Tackling a complex issue of automatic classification? Struggling with imbalanced data? Trying to achieve a better performance of automatic classification of more than three classes? We are familiar with these challenges and face them happily. Our data science team trained an algorithm coping with highly complex classification issues.
Computers are good at classification tasks in which there are clear-cut and pre-set categories, for instance distinguishing welcomed e-mails from spams, or deciding what species of the taxonomy an animal belongs to. However, humans tend to cope with much more complex classification tasks, involving such complex mental processes that cannot simply be translated into category features. Computers still lag behind in modelling these cases. Another challenge that automatic classifiers have to meet regularly is the imbalanced nature of the training data. If certain classes are overrepresented in your learning data set, your algorithm will be likely to overlearn them and perform worse than expected in actual use.
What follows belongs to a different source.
First-principles data

Compound & Case & Method & Surface energy [J m-2] \\
\hline
grattarolaite (Fe₃O₃(PO₄)) & (112̄0) surface & r2SCAN meta-GGA & 1.04 \\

We offer a solution to both problems by teaching an algorithm that can classify your data as similarly to humans as possible.
One of our clients, Járókelő, provided us with data, in which human factor was prevalent. Based on previous studies, we chose to train a Random Forest classifier on four versions of the same training data. To be able to contrast the results, we tested all of them on the same imbalanced data set. It was proven that it is worth balancing your data. Among the methods of oversampling, undersampling and that of the combination of the two, each method generated promising results.
If you want a classifier that can work with a high precision, then you should choose the method of Smoteenn, which is a combination of under- and oversampling. In our study, precision was as high as 0.667, which was only 0.420 in the case of imbalanced training data. If accuracy matters the most, then you should work with oversampled training data, which made the performance increase from 0.479 to 0.491. Consequently, each version performs well in respect to different factors, so it depends on your clients’ needs how you fine-tune your algorithm.